Socrates’ Defense of Knowledge as Recollection
What we come to know over the course of our lifetimes is not new to us. Rather, our mortal lives are an opportunity for remembering what our immortal soul knows, but we ourselves are not directly aware of. Socrates famously gives a demonstration of this idea using one of Meno’s slaves.
The slave has had no formal training in mathematics, and yet Socrates gets him to solve a geometrical problem. Crucially, Socrates gets him to solve this problem without telling him anything directly, but merely by asking him questions and giving him prompts to figure it out by himself.
The choice of mathematics, and especially geometry, seems quite significant, given that the basic elements of geometry—space, quantity, shape, the interplay of structure—are some of the most basic elements of philosophical discussion. What is often forgotten about Socrates’ experiment with the slave is the emphasis that is placed on his (the slave’s) being brought from certainty to uncertainty.

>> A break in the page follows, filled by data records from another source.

First-principles data

cadmium silicon phosphide [I-42d], -2.4% uniaxial strain along [110] by GW (G0W0@r2SCAN) => calculated band gap 2.12 eV [measured: unstrained CdSiP2 (chalcopyrite, I-42d): band gap = 2.2 eV (0 K)]
Al2In2NAs3 [Pmm2], +2% uniaxial strain along [001] by GFN1-xTB (tight binding) (remark: doubtful: it relaxed to a cell whose proportions differ from the given one's by over 8%) => volume 20.5 Å³ per atom
PbInCa [P63/mmc], at 2 GPa by DFT (r2SCAN) => density of states within about 0.2 eV of the Fermi level 0.389 states/eV per atom
Hg2Pb3S4Te [R3m], at 4 GPa by DFT (r2SCAN) => change in volume -5.758 %
C3H20N4S10 [Fmm2] by r2SCAN+rVV10 => calculated band gap 1.73 eV
Zn5Pd4Ru [P4/mmm] by PET-MAD-S 1.6 (machine-learned potential) => energy of formation -0.47 eV per atom
SnSiGe2 [Pmm2] by hybrid DFT (HSE06) => energy of formation 0.09 eV per atom
Pu2Rh2In [P4/mbm] by DFT (PBEsol) => energy of formation -0.59 eV per atom
Mo2WS6, nanosheet, +3% biaxial strain in its plane by GFN1-xTB (tight binding) => hole mass (harmonic mean over directions) 1.027 m_e, energy relative to the unstrained cell 19.04 meV/atom, mean in-plane stress, positive in tension 3.156 N/m
Mo7Ta [P4/mmm], -1.6% uniaxial strain along [110] by DFT (r2SCAN) (remark: doubtful) => density of states within about 0.2 eV of the Fermi level 0.473 states/eV per atom
BAl3P2As2 [Cmm2] by PET-MAD-S 1.6 (machine-learned potential) => lowest optical phonon at the zone centre (negative if imaginary) 125.6 cm⁻¹
TiWPd2Si2 [P21/m] by PET-OMat-S (machine-learned potential) (remark: without LO-TO splitting) => top optical phonon 389 cm⁻¹
delta-TaN [Fm-3m], at 7.5 GPa by DFT (PBEsol) => volume 10.3 Å³ per atom [measured: TaN (P6/mmm) at ambient pressure: volume = 11.28 Å³/atom (diffraction)]
HfBaSb2O8 [P-3m1] by hybrid DFT (HSE06) => mean electron mass 0.44 electron masses
HgIn4Te3 [Pmmm] by DFT (LDA) => calculated band gap 0.00 eV
Sn3WS4Te4 [P-6m2], on the lattice of WMo3S4Te4 by DFT (LDA) => density of states within about 0.4 eV of the Fermi level 0.434 states/eV per atom
Fe2MoGe [Ama2] by DFT (PBEsol) => energy of formation -0.02 eV per atom
WScLaO6 [P312] by DFT (PBEsol) (remark: doubtful) => mean electron mass 3.07 electron masses
zinc diphosphide [R3m], -1% biaxial strain in the (11-20) plane by DFT (PBEsol) => density of states within about 0.2 eV of the Fermi level 0.306 states/eV per atom, mean Fermi velocity 9.824 10⁵ m/s, energy relative to the unstrained cell 1.674 meV/atom, mean in-plane stress, positive in tension -1.677 GPa
GdMnSi [P4/nmm], -0.5% biaxial strain in the (100) plane by DFT (PBEsol) => net moment 3.07 μB per atom [measured: unstrained GdMnSi (PbFCl type, P4/nmm): saturation moment per atom = 1.7 μB (77 K, magnetisation)]
NbZrHf2S8 [P3m1], -1.6% uniaxial strain along [1-100] by r2SCAN+D3(BJ) => volume 21.3 Å³ per atom
Ag2FeSc6 [Amm2] by DFT (PBEsol) => lattice constant a 3.495 Å, lattice constant b 13.86 Å, lattice constant c 7.470 Å, density 4.968 g/cm³, mean distance to the nearest neighbour 2.704 Å, shortest distance from Fe to its first shell of neighbours 2.528 Å
HgZn3Se4 [Pmm2], Pm order by DFT (r2SCAN) => volume 24.3 Å³ per atom
NiCo [Pnma] by OFR2 => net moment 1.21 μB per atom [measured: NiCo (Fm-3m): saturation moment per atom = 1.2 μB (extrapolated to 0 K and infinite field, magnetic induction)]
HfMnIr2Co2Al2 [P-4m2] by MACE-MPA-0 (machine-learned potential) => bulk modulus 196 GPa
C8H12O4 [P-1], at 4 GPa by rVV10 => volume 7.0 Å³ per atom [measured: C8H12O4 (P-1) at ambient pressure: volume = 8.54 Å³/atom (298 K, diffraction)]
ZnPb3STe3 [R3m] by TASK => mean electron mass 1.30 electron masses
ZnHgCd4Se6 [P3m1] by DFT (r2SCAN) (remark: without LO-TO splitting) => top optical phonon 222 cm⁻¹
Cr3BaO4 [Cmmm], on the lattice of BaMn3O4 by DFT (r2SCAN) => mean distance to the nearest neighbour 2.085 Å, mean distance from the Cr site to its 4 nearest neighbours 1.988 Å
Pt3Ni4 [Imm2] by DFT (PBEsol) => energy of formation -0.03 eV per atom
Ni2Se3S [C2/m], +1.5% biaxial strain in the (010) plane by rev-vdW-DF2 => density of states within about 0.4 eV of the Fermi level 0.507 states/eV per atom, energy relative to the unstrained cell 2.861 meV/atom, mean in-plane stress, positive in tension 1.821 GPa
GaCu2AgTe4 [Amm2] by hybrid DFT (HSE06) => calculated band gap 0.00 eV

While the slave does solve part of the problem, the example concludes with his failure to figure something out. However, he now recognizes the problem before him as a problem, and this—both Socrates and Meno agree—is an improvement. Manifestly, this is an oblique justification of the Socratic method and a defense against a common criticism Socrates is faced with across the platonic dialogues; that he tends to obscure what we previously found clear. Ignorance often suggests the appearance of clarity, but our highest aspiration should be to understand how things really are, not how it is comforting for them to be.
Antylus’ Warning to Socrates in the Meno: Taking Philosophy Too Far
When reading philosophy, and particularly philosophy from so long ago, it isn’t always clear what the point is. Surely, one might think, we have better answers to many of the problems posed in these works. Yet in the Meno, we find an instance where a major element of European intellectual and philosophical culture is first given a clear, classical expression.
The point of an intellectual life is to figure out how things are, and this may be disconcerting, confusing, and difficult to establish with much certainty. Understanding this is an essential element of any productive scientific method and of many of the developments that have followed Plato. It is also an approach designed to fuel controversy and upset existing authorities.
Towards the end of the dialogue, Antylus appears and suggests that it is quite easy to define virtue, in light of the fact that there are many men who are deemed to be great by mutual agreement. To this, Socrates replies and asks Antylus whether such men are capable of teaching virtue, and if so, why those fathered by great men so often turn out not to be great themselves.
Having taken Socrates’ mockery poorly, Antylus departs with a warning for Socrates not to speak too harshly, should he find himself in trouble with the authorities—an ominous forewarning of Socrates’ fate and his eventual execution by the Athenian state.